All the while, though, Bain was double-dipping. In addition to the special dividends, bonuses paid to themselves with company cash, and the like, Bain's directors also routinely voted to force the newly acquired companies to pay Bain for "managing" the takeover, and the day to day running of the company, even if where they were running it was into the ground. Again, this was standard practice for Bain, engineered right into its acquisition deals. The Times article explains:

The numerous fees collected by private equity firms have been a frequent lightning rod for the industry. First, the firms charge their investors a percentage of the fund as a management fee, meant to cover its overhead. During Mr. Romney's tenure, this was initially 2.5 percent and then dropped to 2 percent. Private equity firms also collect transaction or deal fees, ostensibly for advisory work, from companies they buy. These fees are generally collected for major transactions, like the purchase of another company, a public stock offering or even the initial acquisition of the company. A third fee stream comes from annual monitoring or advisory fees that portfolio companies typically pay to their owners, the buyout firms.
How do you like that? Some racket, huh? You borrow money from someone else in order to buy a company, then you force the company to pay you for having the genius idea of buying it. Don't you wish you could get the things you buy, like your groceries or maybe your car, to pay you for being smart enough to buy them? No wonder one-percenter cyborgs like Romney think everyone should be rich. In their world, people pay you to buy stuff! Hell, I'd have me a car elevator too, if that were the case!
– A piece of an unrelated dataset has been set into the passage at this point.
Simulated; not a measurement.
{"formula": "TiPdSi", "space_group": "Pnma", "property": "Bader charges", "method": {"name": "r²SCAN, with Bader's analysis of the density", "program": "our DFT code", "known_error": "In our tests on over 100 crystals, our DFT code's and VASP's mean charges of an element differed by 0.01 e in the median, and by about 0.3 e at most, in perchlorates, where our DFT code's match a calculation with all the electrons."}, "notes": ["A Bader charge is not an oxidation state: in a salt it's usually smaller, and in an alloy it also counts how the atoms share the space.", "Our own script averages the atoms' charges, and gives any maximum of the density on a bond between two like atoms of a non-metal or metalloid to those atoms.", "Electrons between the atoms, as in an electride, count as an atom's unless the density has a maximum there."], "structure": {"cell": {"a": 6.336, "b": 3.767, "c": 7.388}, "sites": [["Ti", "4c", 0.0293, 0.25, 0.1764], ["Pd", "4c", 0.1453, 0.25, 0.5623], ["Si", "4c", 0.2549, 0.25, 0.8741]], "relaxed_in": "r²SCAN", "starting_structure": "a calculated one from the Materials Project"}, "values": {"mean_charges_e": {"Ti": 1.43, "Pd": -1.04, "Si": -0.39}, "mean_basin_volumes_Å3": {"Ti": 10.4, "Pd": 18.1, "Si": 15.5}}, "ground_state": {"method": "r²SCAN", "program": "our DFT code", "energy_above_hull_meV_per_atom": 0, "magnetic_order": "none"}, "run_times": {"this_property": ["Our DFT code, r²SCAN single point with Bader charges (12 atoms, 500 k-points): 22 s on 4 vCPUs (AMD EPYC)."]}}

But it's these fees that made it possible for Bain to make bank on Cambridge even as its investors lost their money. Bain kept collecting nearly a million dollars a year in management fees even as they "managed" the company right into bankruptcy. And although that represented just standard business practice to Bain, think about what a departure that is from real capitalism (even as the Romney camp still maintains attacking Bain equals attacking capitalism).

The reason Bain was able to engineer fat payments to itself and its investors even as the companies it bought went bankrupt and their workers were robbed of their pensions and fired is that in our economic system, it's the capital that's paramount. What we're supposed to think really makes things go isn't the labor that produces the products companies sell to get rich, but the money investors put in that makes the company possible.
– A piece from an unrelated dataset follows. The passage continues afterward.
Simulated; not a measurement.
{"formula": "Y3Pd2Sn3", "space_group": "Cmcm", "property": "orbital make-up of the electronic states", "method": {"name": "r²SCAN, with Löwdin's projections of the states", "program": "our DFT code", "known_error": "In our tests on 61 crystals, our DFT code and VASP agreed within 0.05 eV on a centre and 1 point on a share nine times in ten, but another choice of orbitals often changes a share by 10 to 60% of itself, and typically moves a centre by 0.1 eV, or by 0.3 for an early metal's d and 0.7 for a metal's p."}, "notes": ["Our DFT code projects the states on free atoms' orbitals, made orthogonal by Löwdin's method, and our own script averages over energy, so counts and shares are approximate.", "A shell's centre is the mean energy of the middle 80% of its filled states, over all its element's atoms, and its marks are the means around their 10% and 90% points. Its count includes its share of the bonds, so a formally empty shell has one too.", "Energies are from the Fermi level, and states are counted down to −12 eV, or −17 for Y 4d, Sn 5s and Sn 5p. A shell may have gaps between its marks, so its centre is a mean and needn't be a level. Weight in a distant band can pull a mark far out, and the centre too.", "Densities of states are of both spins, and are converged to about 5%, except beside narrow peaks and in dips. Those at the Fermi level are averaged over about 0.1 eV, so beside a steep edge they take in its tail.", "The rest of the states lies in shells that aren't named, such as most elements' outer s, or in no orbital, as between the atoms. Most metals' empty p shells aren't projected on, so their neighbours' counts and shares take in part of that weight.", "The d shell of Y is wide enough to take in part of the neighbours' states, so its weight in the filled states and at the Fermi level can be too high.", "These states are calculated without spin–orbit coupling, which would split Sn 5p."], "structure": {"cell": {"a": 4.539, "b": 10.931, "c": 15.185}, "sites": [["Y", "4c", 0, 0.1458, 0.25], ["Y", "8f", 0, 0.4164, 0.1096], ["Pd", "8f", 0, 0.2949, 0.6058], ["Sn", "4c", 0, 0.8546, 0.25], ["Sn", "8f", 0, 0.1232, 0.0375]], "relaxed_in": "r²SCAN", "starting_structure": "a guess, made by putting other elements into another crystal's structure, and relaxing or resizing it with learned potentials"}, "values": {"filled_shells": {"Y 4d": {"electrons_per_atom": 2.0, "centre_eV": -2.23, "lower_mark_eV": -6.4, "upper_mark_eV": -0.4}, "Pd 4d": {"electrons_per_atom": 9.3, "centre_eV": -3.47, "lower_mark_eV": -4.4, "upper_mark_eV": -2.2}, "Sn 5s": {"electrons_per_atom": 1.3, "centre_eV": -7.83, "lower_mark_eV": -9.3, "upper_mark_eV": -3.7}, "Sn 5p": {"electrons_per_atom": 3.0, "centre_eV": -2.68, "lower_mark_eV": -5.1, "upper_mark_eV": -0.7}}, "states_at_the_fermi_level_per_eV_per_atom": 0.31, "mean_states_per_eV_per_atom_in_ranges_from_the_fermi_level": {"−1.5 to 0 eV": 0.55, "−0.3 to 0 eV": 0.35, "0 to 0.3 eV": 0.35, "0 to 1.5 eV": 0.53}, "shares_at_the_fermi_level_percent": {"Y 4d": 56, "Sn 5p": 25, "Pd 4d": 11, "Sn 5s": 2, "the rest": 6}, "states_at_the_fermi_level_per_eV_per_atom_of_its_element": {"Y 4d": 0.46, "Pd 4d": 0.14, "Sn 5s": 0.015, "Sn 5p": 0.2}}, "ground_state": {"method": "r²SCAN", "program": "our DFT code", "energy_above_hull_meV_per_atom": 7, "magnetic_order": "none"}, "notes_on_the_results": {"notes": ["Within 1.5 eV of the Fermi level the density of states, per eV and atom and averaged over about 0.1 eV, is highest (0.80) at +0.45 eV. It stays above half of that from +0.23 to +0.93 eV. Within 1.5 eV of the Fermi level it is lowest (0.26) at +1.05 eV."]}, "run_times": {"this_property": ["Our DFT code, r²SCAN single point with density of states (16 atoms, 243 k-points, 1,280-point k-mesh for the density of states): 70 s on 16 vCPUs (AMD EPYC)."]}}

It's a little bit of a chicken-and-egg story, but in our system, that's how we've come to think of things. (I'm sure it has nothing whatsoever to do with right-wing belief tanks spending so lavishly to train judges to think exactly that.) For practicing capitalists (as opposed to those of us who just live in a capitalist system), insisting that investors need to get paid before the workers do is justified by the belief that their egg is what makes chickens possible, so primacy on payday is simply the natural order of things. Try arguing with them that you need to pay the chickens who lay the eggs first, and they'll laugh in your face. (And so will their judges.)
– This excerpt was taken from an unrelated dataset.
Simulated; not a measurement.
{"formula": "LiTi2O4", "space_group": "Fd-3m", "property": "the optical frequencies, with the atoms that move in each", "method": {"name": "lattice dynamics at Γ, starting from the crystal as relaxed in revPBE", "program": "our DFT code", "run_in": "revPBE", "as_run": ["Our DFT code calculated the vibrations at Γ by perturbation theory in revPBE, for the relaxed crystal."], "in_general": "The harmonic frequencies at the zone centre of the primitive cell are calculated in the ground state's own method and magnetic order, for a metal or an insulator. They leave out the longitudinal shift, anharmonicity and the rest of the zone, so they can't show that a crystal is stable. Against 15 or more crystals' measurements, r²SCAN's and HSE06's highest frequency was typically 2 or 3% off, more if soft. Our DFT code gives the force constants, or VASP the forces on displaced atoms, from which our own scripts take them. The scripts impose the crystal's symmetry and the acoustic sum rule, and find the modes."}, "notes": ["Our DFT code calculated the vibrations at Γ by perturbation theory in revPBE, for the relaxed crystal."], "values": {"lowest_optical_vibration_at_Γ_in_cm⁻¹": 115, "highest_vibration_at_Γ_without_the_longitudinal_shift_in_cm⁻¹": 608}, "structure": {"origin_choice": 2, "cell": {"a": 8.505}, "sites": [["Li", "8a", 0.125, 0.125, 0.125], ["Ti", "16d", 0.5, 0.5, 0.5], ["O", "32e", 0.263, 0.263, 0.263]], "relaxed_in": "revPBE", "starting_structure": "a measured one from the Crystallography Open Database"}, "notes_on_the_results": {"notes": ["Optical vibrations at Γ in cm⁻¹, each with the element that has the largest share of its kinetic energy: 115 (×3, 93% Ti), 179 (×2, 100% Ti), 257 (×3, 66% Ti), 322 (×3, 93% O), 335 (×2, 100% O), 339 (×3, 91% Li), 342 (×3, 57% Li), 372 (×3, 100% O), 393 (×3, 66% O), 437 (×3, 91% O), 450 (×2, 100% O), 484 (85% Ti), 516 (×3, 100% O), 537 (×3, 57% O), 567 (85% O), 608 (100% O).", "Each element's frequency in cm⁻¹, if one of its atoms moved in every primitive cell, all in step, with the other atoms held, as a root mean square over sites and directions: Li 338, Ti 290 and O 423. The root mean square of all the frequencies at Γ, with the three acoustic ones as zero, is 377 cm⁻¹."]}, "run_times": {"this_calculation": ["Our DFT code, revPBE DFPT Γ-point phonons with their ground state (14 atoms, 8×8×8 k-mesh): 45 s on 16 vCPUs (AMD EPYC)."]}}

But that's kind of what happened with Cambridge, isn't it? Bain bought the company, as it always did, with borrowed money. Money that investors gave over to Bain to do the shopping, and that they'd come to trust would, under current business law and practices, ensure that they got paid first, since capital is what makes the world go 'round. Yet when payday came and there was only so much to go 'round, the managers at Bain took their cut first, on the argument that it was their "work" that made the acquisition possible in the first place. The chickens, after all, had laid these eggs, whereas the capitalists had merely sat back and thrown money at them.

Ain't that something? So how about this? If nothing else, this should put your mind at ease that in attacking Bain, you'll no longer be attacking capitalism. You'll be attacking racketeering. Does that suit you better? I'll assume that's an offer you can't refuse.